When you hear about the program Teens Grow Greens, you might just assume that teens are just planting greenhouses and growing produce. Well, you're not completely wrong since that is a component but the main element that's being planted is themselves.
Teens Grow Greens is a nine-month paid internship program for high school students. Sylvia Wilson, Program Director for Teens Grow Greens, says it's a way to prepare students for their future.
"It's really rooted in urban agriculture but we go through a number of different lessons and sessions throughout the program," said Wilson. "They learn about leadership, they learn about how to work together as a team, they learn about healthy eating and living and cooking."
Teens Grow Greens has been focused on the North Side of Milwaukee for six years and this summer is the first summer that the program has extended its doors to the South Side. However, there is a slight variation. Instead of a nine-month program, Teens Grow Greens are testing a 12-week pilot program. Charlie Uihlein, Co-Founder and Executive Director of Teens Grow Greens, said they expanded simply because there was a demand.
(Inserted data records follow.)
- Pb₃Sn (P4/mmm): ML-r²SCAN+rVV10 plasma energy 8.42 eV
- melt-quenched amorphous As₁₀P₂₄S₃₅Te₃₁: ML-r²SCAN+rVV10 (remark: a learned potential made the glass) mass density (ρ) 3.80 g/cm3
- amorphous Nb0.8Y0.2O2.3 on GaN: ML-r²SCAN with hybrid band edges (remark: a learned potential made the glass; this method failed a lab check) electron tunneling barrier 0.94 eV
- Hf2Te3S3 (Pm): ML-r²SCAN+rVV10 predicted band gap Eg 0.00 eV
- Sr2YSbO6 (R-3), (13-41) surface: ML-r2SCAN surface energy γ 1.40 J/m2
- LaPO (P2₁/m), neutral missing O atom, O-rich: ML-r2SCAN energy of formation 5.97 eV
- Ta₂Nb₂Pd₁₁Pt (Pmmm): ML-r2SCAN (remark: without LO-TO splitting) highest Γ-point phonon frequency 227 cm-1
- K3ICl2 (P-3m1): ML-r2SCAN formation energy -2.06 eV atom⁻¹
- melt-quenched amorphous Al₀.₇₆P₀.₂W₀.₀₄O₁.₇₆: ML-r²SCAN with HSE06's shift (remark: a learned potential made the glass; this method failed a lab check) predicted Tauc gap energy ET 5.04 eV
- cubic SrF₂ (110) grown on cubic GaP (110): ML-r²SCAN+rVV10 (remark: this method failed a lab check) work of separation 0.80 J/m2
- P63/mmc Ti2AlN(0001) on P-3m1 SrZn2P2(0001): ML-r²SCAN+rVV10 with HSE06 band edges (remark: this method failed a lab check) electron injection barrier 0.41 eV
- melt-quenched amorphous Ta₀.₃₇Si₀.₃₇La₀.₂₆OxNy (N/(N+O) = 0.18): ML-r2SCAN (remark: a learned potential made the glass) energy of formation -2.79 eV atom⁻¹
- LuY₁₅Mo₁₆O₄₈ (Cm): ML-r²SCAN+U+rVV10 formation energy -2.97 eV atom⁻¹
- Zr₆Cr₃Re(10-2) slab (P2₁/m): an ML model of the study of adsorption in HSE06 (starting from r²SCAN's structures) ΔE_O* (HSE06) -3.07 eV
- a-Fe₃Ge₁₂W₈₅: ML-r2SCAN (remark: a learned potential made the glass) mass density (ρ) 16.65 g/cm3
- a-Al₂₀Co₁₃Mo₁₄Zr₅₃: ML-r2SCAN (remark: a learned potential made the glass) formation energy E_f -0.10 eV atom⁻¹
- ZrZn/diamond (111): ML-r²SCAN with HSE06 band edges (remark: this method failed a lab check) electron injection barrier 4.10 eV
- Pm-3m Ba3SnO(111) on P-3m1 TiSe2(0001): ML-r²SCAN+rVV10 (remark: this method failed a lab check) work of separation 1.63 J/m2
- K₀.₅Ag₀.₅TaO₃/Sr₀.₅Pb₀.₅ZrO₃ heterostructure, pseudomorphic on LaScO₃(001): an ML model of a dielectric-dependent hybrid+SOC (remark: this method failed a lab check) valence band discontinuity ΔEv (positive if higher in the first layer) -0.75 eV
- melt-quenched amorphous Si₀.₈₉Ta₀.₁₁OxNy (N/(N+O) = 0.06): ML-HSE06 (remark: a learned potential made the glass) predicted Eg including tail states 4.41 eV
- Pd (001) in contact with antifluorite-type Li₂O (110): ML-r²SCAN+rVV10 (remark: this method failed a lab check) work of separation 1.34 J/m2
- NaGaSb₂ (P4₂/mnm): ML-HSE06 optical dielectric constant 13.6
- film of fcc Cu (100) on palmierite-type Ba₃V₂O₈ (0001): ML-r²SCAN+rVV10 with HSE06 band edges (remark: this method failed a lab check) electron injection barrier 2.01 eV
- amorphous Ge34Se37Lu29: ML-r²SCAN+rVV10 (remark: a learned potential made the glass) formation energy E_f -0.94 eV atom⁻¹
- SrZrV₂O₈ (I-4m2), missing Sr atom, in the growth that favours it most: ML-r²SCAN with HSE06 band edges (remark: further charges may be stable) defect formation energy with EF halfway between the VBM and CBM 2.93 eV
- monolayer arsenene on PtTe: ML-r²SCAN+rVV10 with HSE06 band edges (remark: this method failed a lab check) electron injection barrier 1.10 eV
- Sr₂Y₂Se₅ (P-3m1): ML-G0W0 with spin-orbit coupling predicted band gap Eg 3.15 eV
- Cd2HgSe2S (Pmm2): an ML model of a calculation of effective masses (r²SCAN on HSE06's structure, without spin-orbit coupling) mean hole effective mass mh* 0.63 m_e
- La₃SbWO₁₁ (P6₃/m): ML-r2SCAN average LTC at room temperature excluding isotope scattering, from r2SCAN Boltzmann transport calculations 3.19 W m-1 K-1
- melt-quenched amorphous Ga₅₇S₂₁Se₁₁Si₁₁: ML-r²SCAN+D3 (remark: a learned potential made the glass) predicted Eg (without band tails) 1.75 eV
- TiZn₂(10-11) slab (P-3): ML-r2SCAN surface energy γ 1.64 J/m2
- AgGaTe2 (Pnma): ML-r²SCAN+rVV10 hole effective mass mh* 0.49 m_e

"Neighborhood organizations, as well as community organizations, reached out to us," said Uihlein. "We also had a lot of students from who either lived or go to school on the South Side who said they wanted to part of the internship, but we found that in the past transportation it was too much to get from the South Side all the way to the North Side."
If you visualize this program as a tree, the roots are essentially the foundation. Teens Grow Greens call this foundation "The 3 R's" which are respect, responsibility and resilience. Then, the foundation turns into tree branches which are leadership, healthy living, and self-efficacy. Wilson says their attention is on the students.
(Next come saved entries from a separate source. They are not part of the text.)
Q: What does ML-r2SCAN+rVV10 give for amorphous Se45S55 (at.%) (remark: a learned potential made the glass)?
A: The formation energy is 0.10 eV/atom.

Q: What does ML-r2SCAN+rVV10 give for amorphous (BaO)0.75(SiO2)0.15(CaO)0.1 (remark: a learned potential made the glass)?
A: The formation energy is -3.01 eV/atom.

Q: What does ML-r2SCAN+rVV10 give for amorphous Se36Al33Mg31 oxynitride with 30% N (remark: a learned potential made the glass)?
A: The formation energy is -1.99 eV/atom.

Task: estimate the ML-r2SCAN+rVV10 result for amorphous (GeO2)0.538(SiO2)0.447(Al2O3)0.015 (remark: a learned potential made the glass).
Answer: formation energy -2.30 eV/atom

Q: What does ML-r2SCAN+rVV10 give for amorphous Ti70Hf25Ba5 oxide (remark: a learned potential made the glass)?
A: The formation energy is -3.44 eV/atom.

Q: What does ML-r2SCAN+rVV10 give for amorphous Al37B33Si30 oxide (remark: a learned potential made the glass)?
A: The formation energy is -2.88 eV/atom.

Task: estimate the ML-r2SCAN+rVV10 result for amorphous Sb48P10Te26Se16 (at.%) (remark: a learned potential made the glass).
Answer: formation energy 0.01 eV/atom

Task: estimate the ML-r2SCAN+rVV10 result for amorphous Al90W5Nb5 oxide (remark: a learned potential made the glass).
Answer: formation energy -3.12 eV/atom

Q: What does ML-r2SCAN+rVV10 give for amorphous Hf84Sr16 oxynitride with 41% N (remark: a learned potential made the glass)?
A: The formation energy is -2.83 eV/atom.

Q: What does ML-r2SCAN+rVV10 give for amorphous (HfO2)0.75(Y2O3)0.156(La2O3)0.094 (remark: a learned potential made the glass)?
A: The formation energy is -3.77 eV/atom.

Q: What does ML-DFT-r2SCAN give for amorphous Al60Nb11P29 (remark: a learned potential made the glass)?
A: The formation energy is -0.27 eV/atom.

Q: What does ML-r2SCAN+rVV10 give for amorphous Hf48Y30Al12Ta10 oxide (remark: a learned potential made the glass)?
A: The formation energy is -3.66 eV/atom.

Task: estimate the ML-DFT-r2SCAN result for amorphous Zr60Hf18Si12Ti10 (remark: a learned potential made the glass).
Answer: formation energy -0.11 eV/atom

Task: estimate the ML-r2SCAN+rVV10 result for amorphous As60Te40 (remark: a learned potential made the glass).
Answer: formation energy 0.13 eV/atom

Task: estimate the ML-r2SCAN+rVV10 result for amorphous In60Ga16Sn14Zn10 oxide (remark: a learned potential made the glass).
Answer: formation energy -1.79 eV/atom

Task: estimate the ML-r2SCAN+rVV10 result for amorphous Ge19Sb10Te71 (at.%) (remark: a learned potential made the glass).
Answer: formation energy 0.06 eV/atom

Task: estimate the ML-r2SCAN+rVV10 result for amorphous (Al2O3)0.422(K2O)0.413(BaO)0.165 (remark: a learned potential made the glass).
Answer: formation energy -2.78 eV/atom

Q: What does ML-r2SCAN+rVV10 give for amorphous Ni70Mg30 oxide (remark: a learned potential made the glass)?
A: The formation energy is -1.86 eV/atom.

Task: estimate the ML-r2SCAN+rVV10 result for amorphous Al56Mg36Si8 oxide (remark: a learned potential made the glass).
Answer: formation energy -3.12 eV/atom

Task: estimate the ML-r2SCAN+rVV10 result for amorphous Ga20Nb18Si50Te12 (at.%) (remark: a learned potential made the glass).
Answer: formation energy 0.02 eV/atom

Q: What does ML-r2SCAN+rVV10 give for amorphous Ge20Sb7Se73 (at.%) (remark: a learned potential made the glass)?
A: The formation energy is -0.14 eV/atom.

Q: What does ML-r2SCAN+rVV10 give for amorphous C61H16Si10O13 at 2.348 g/cm³ (remark: a learned potential made the glass)?
A: The formation energy is -0.21 eV/atom.

Q: What does ML-r2SCAN+rVV10 give for amorphous (SiO2)0.564(TiO2)0.372(Sc2O3)0.064 (remark: a learned potential made the glass)?
A: The formation energy is -3.15 eV/atom.

Task: estimate the ML-DFT-r2SCAN result for Zr50Nb27Mo5B18 glass (at.%) (remark: a learned potential made the glass).
Answer: formation energy -0.04 eV/atom

Q: What does ML-r2SCAN+rVV10 give for amorphous Ga73Zr19Nb8 oxide (remark: a learned potential made the glass)?
A: The formation energy is -2.43 eV/atom.

Task: estimate the ML-DFT-r2SCAN result for amorphous Ta68Ni32 (remark: a learned potential made the glass).
Answer: formation energy 0.01 eV/atom

Task: estimate the ML-r2SCAN+rVV10 result for amorphous Ag8Si17Se44S31 (at.%) (remark: a learned potential made the glass).
Answer: formation energy -0.21 eV/atom

Q: What does ML-r2SCAN+rVV10 give for amorphous (Nb2O5)0.6(Al2O3)0.4 (remark: a learned potential made the glass)?
A: The formation energy is -2.96 eV/atom.

Task: estimate the ML-r2SCAN+rVV10 result for amorphous Ge37As17Te46 (remark: a learned potential made the glass).
Answer: formation energy 0.08 eV/atom

Q: What does ML-r2SCAN+rVV10 give for amorphous (MgO)0.492(SiO2)0.482(Y2O3)0.026 (remark: a learned potential made the glass)?
A: The formation energy is -3.04 eV/atom.

Task: estimate the ML-r2SCAN+rVV10 result for amorphous (In2O3)0.29(ZnO)0.516(HfO2)0.194 (remark: a learned potential made the glass).
Answer: formation energy -2.05 eV/atom

Q: What does ML-r2SCAN+rVV10 give for amorphous Al0.45Hf0.35Zr0.2O0.66N0.74 (remark: a learned potential made the glass)?
A: The formation energy is -2.41 eV/atom.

"Our main focus with the teens is always just personal development," said Wilson. "We take a very human-centered approach, we try to get to know each teen, where they are when they enter the program and just wanting them to grow as an individual."
The South Side interns spend some of their time participating in a program called Kids Grow Greens where the interns mentor third through fifth-grade students. Some of their responsibilities are reading books that revolve around traits like grit and emotion in order for kids to develop a sense of character. They also have cooking classes where they teach kids how to grow food and eat healthily.
Cyprus Mooreschild, one of the interns, said his favorite part of the program is the people and the field trips.
"They don't seem like work," said Mooreschild. "One time we went to Chicago and we went on Yacht where they had a buffet, a DJ, it was a big boat and we got paid to do this."
Teens grow greens hopes to extend the south side internship to the full nine months in order to continue impacting students across Milwaukee.